Approximately Synchronous Distributed Systems

Speaker : Arvind Krishnamurthy
University of Washington
Date: 02/07/2014
Time: 2:00 pm - 3:00 pm
Location: LINCS Meeting Room 40


Applications hosted within the datacenter often rely on distributed services such as Zookeeper, Chubby, and Spanner for fault-tolerant storage, distributed coordination, and transaction support.  These systems provide consistency and availability in the presence of limited failures by relying on sophisticated distributed algorithms such as state machine replication.  Unfortunately, these distributed algorithms are expensive, accrue additional latency, suffer from bottlenecks, and are difficult to optimize.  This state of affairs is due to the fact that distributed systems are traditionally designed independently from the underlying network and supporting protocols, making worst-case assumptions (e.g., complete asynchrony) about its behavior.

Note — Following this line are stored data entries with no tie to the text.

Computed values

Lu$_{2}$Si$_{2}$O$_{7}$ (Fd-3m, no. 227) / DFT (PBEsol) / average volume per atom 9.8 Å³ per atom [measured: Lu2Si2O7 (C2/m): volume 12.51 Å³/atom (293 K, diffraction)]
PtSn$_{2}$ (Fm-3m, no. 225), fixed PtAl$_{2}$ cell / WC / DOS within ~0.2 eV of E$_{F}$ 0.292 states/eV per atom / mean Fermi velocity ⟨v$_{F}$⟩ 7.511 10⁵ m/s
PtRuNi2Si4 (Pm) / DFT (r2SCAN) (remark: doubtful: it includes the strain energy of another functional's geometry) / formation energy per atom -0.59 eV atom⁻¹
RbMn$_{2}$AsSe (I-4m2, no. 119) / DFT (PBEsol) (remark: not the ground state) / mass density 4.292 g/cm³ / mean distance to the closest neighbouring atom 2.580 Å / a-axis length 4.641 Å / c lattice constant 12.55 Å / mean distance between the manganese site and the 3 closest atoms 2.422 Å
MoRu4 (P-6m2), +2% biaxial strain in the (0001) plane / r2SCAN+rVV10 / DOS within ~0.2 eV of E$_{F}$ 0.915 states/eV per atom
NiSi (Pmmn, no. 59) / WC+SOC / DOS within ~0.2 eV of E$_{F}$ 0.276 states/eV per atom / mean Fermi velocity ⟨v$_{F}$⟩ 5.868 10⁵ m/s
AlAu (R-3m, no. 166) / MS2 / DOS within ~0.2 eV of E$_{F}$ 0.352 states/eV per atom
NiPdRh$_{4}$S$_{8}$ (F-43m, no. 216), under 6 GPa / MACE-MPA-0 (machine-learned potential) / average volume per atom 16.2 Å³ per atom
cubic BaMoO$_{3}$ / DFT (r2SCAN) / average volume per atom 13.2 Å³ per atom
Ca$_{3}$Zr$_{3}$Sn$_{2}$C$_{2}$ (P-4m2, no. 115), -1% (100) biaxial strain / SevenNet-0 (machine-learned potential) / average volume per atom 20.8 Å³ per atom
TiMoGe (P3m1) / DFT (PBEsol) / formation energy per atom -0.05 eV atom⁻¹
Pb$_{4}$C$_{3}$Ge (P-43m, no. 215) / SevenNet-0 (machine-learned potential) / Voigt–Reuss–Hill shear modulus 13.67 GPa / E$_{VRH}$ 38.49 GPa / C$_{11}$ 85.61 GPa / C$_{12}$ 61.31 GPa / C$_{44}$ 14.80 GPa
ordered Ga$_{0.75}$Al$_{0.25}$N (P-43m, no. 215) / DFT (PBEsol) (remark: without LO-TO splitting) / highest phonon wavenumber at q = 0 (without LO–TO splitting) 693 cm^-1
AlGa3B4N4As4 (P-6m2) / PBE+D3 / computed bandgap energy 0.00 eV
Pb$_{2}$SnS$_{2}$Te (Immm, no. 71) / DFT (PBE) / formation energy per atom -0.42 eV atom⁻¹
In$_{5}$N$_{4}$As (R3m, no. 160) / PET-MAD-S 1.6 (machine-learned potential) (remark: without LO-TO splitting) / highest phonon wavenumber at q = 0 (without LO–TO splitting) 580 cm^-1
ordered Mg$_{0.75}$Zn$_{0.25}$O (Imm2, no. 44), -2% axial strain in the [100] direction / DFT (PBE) / first-shell Mg bond distance (max.) 2.163 Å / average transverse strain 0.742 %
ordered PbGe$_{0.5}$Si$_{0.5}$O$_{4}$ (I-4, no. 82) / AM05 (remark: doubtful: it includes the strain energy of another functional's geometry) / formation energy per atom -1.47 eV atom⁻¹
body-centered cubic Mo / DFT (r2SCAN) / DOS within ~0.2 eV of E$_{F}$ 0.568 states/eV per atom / mean Fermi velocity ⟨v$_{F}$⟩ 8.331 10⁵ m/s / Voigt–Reuss–Hill shear modulus 128.5 GPa / E$_{VRH}$ 333.1 GPa / C$_{11}$ 495.0 GPa / C$_{12}$ 160.4 GPa [measured: shear modulus 125 GPa (polycrystal, 293 K), Young's modulus 317 GPa (bcc, 294 K), C11 455 GPa (single crystal), C12 168 GPa (single crystal, 298 K)]
HgAsNI2 (Amm2) / HSE06@PBE / computed direct band gap 2.177 eV
HfO$_{2}$ (P4$_{2}$/nmc, no. 137) / DFT (PBEsol) (remark: doubtful) / static dielectric constant κ 61.5 [measured: HfO2 (phase not stated): static permittivity 25 (gate dielectric)]
ordered LiGa$_{0.5}$Al$_{0.5}$Ge (F-43m, no. 216) / PET-OMat-S (machine-learned potential) / Voigt–Reuss–Hill shear modulus 47.56 GPa / E$_{VRH}$ 113.1 GPa / max. Γ phonon freq. (computed cell) 368.9 cm^-1 / relative energy vs. R3m ordering 0.021 meV atom⁻¹ / Poisson's ratio (Hill) 0.189 / polycrystalline longitudinal elastic wave velocity v$_{l}$ 5.654 km s⁻¹
1T-HfSe$_{2}$ / r2SCAN+D3(BJ) / lowest zone-centre optic mode frequency (negative when imaginary) 106.7 cm^-1
ordered In$_{0.75}$Ga$_{0.25}$Se$_{0.75}$S$_{0.25}$ (P3m1, no. 156) / SevenNet-l3i5+D3(BJ) (machine-learned potential) / Voigt–Reuss–Hill shear modulus 11.86 GPa / E$_{VRH}$ 31.35 GPa / C$_{11}$ 65.31 GPa / C$_{12}$ 32.79 GPa / C$_{13}$ 11.60 GPa / C$_{33}$ 39.15 GPa
Ga4PAsSb2 (R3m) / rVV10 / computed bandgap energy 0.00 eV
IrH$_{3}$ (R-3c, no. 167) / DFT (PBE) / a-axis length 4.221 Å / c lattice constant 10.85 Å / mass density 11.62 g/cm³ / mean distance to the closest neighbouring atom 1.725 Å
Cu$_{2}$CoSnSe$_{4}$ (C2, no. 5), +3% (001) biaxial strain / DFT-LDA / net magnetic moment μ 0.00 μB/atom
V$_{3}$Mn$_{3}$Ga$_{2}$N$_{2}$ (P-4m2, no. 115) / DFT (PBEsol) / net magnetic moment μ 0.38 μB/atom
Al$_{7}$P$_{3}$As$_{2}$Sb$_{2}$ (R3m, no. 160) / SevenNet-0 (machine-learned potential) / average volume per atom 23.9 Å³ per atom
ZrWSi (Ima2, no. 46) / RPBE / DOS within ~0.2 eV of E$_{F}$ 0.576 states/eV per atom
PbSnI6, sheet, +1.2% biaxial strain in its plane / HSE06+D3(BJ) / computed bandgap energy 1.70 eV
SnSe$_{2}$, isolated sheet, ΔL/L$_{0}$ = +2.4% along the in-plane direction orthogonal to a shortest lattice vector, other dimensions clamped / PET-OMat-S (machine-learned potential) / strain energy E$_{s}$ 4.218 meV atom⁻¹ / uniaxial membrane stress (negative in compression) 1.264 N/m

While this is reasonable for wide-area networks, many distributed applications are however deployed in datacenters, where the network is more reliable, predictable, and extensible.  Our position is that codesigning networks and distributed systems in order to operate under an “approximately synchronous” execution model can have substantial benefits in datacenter settings.  We will illustrate this using two case studies in this talk: Speculative Paxos — a distributed coordination service for datacenters that relies on the network to exhibit approximately synchronous behavior in the normal case, while still remaining correct if the network exhibits weaker properties, and Optimistic Replicated Two-Phase Commit (OR-2PC) — a new distributed transaction protocol that uses a new optimistic ordering technique, based on loosely synchronized clocks in order to improve both throughput and latency.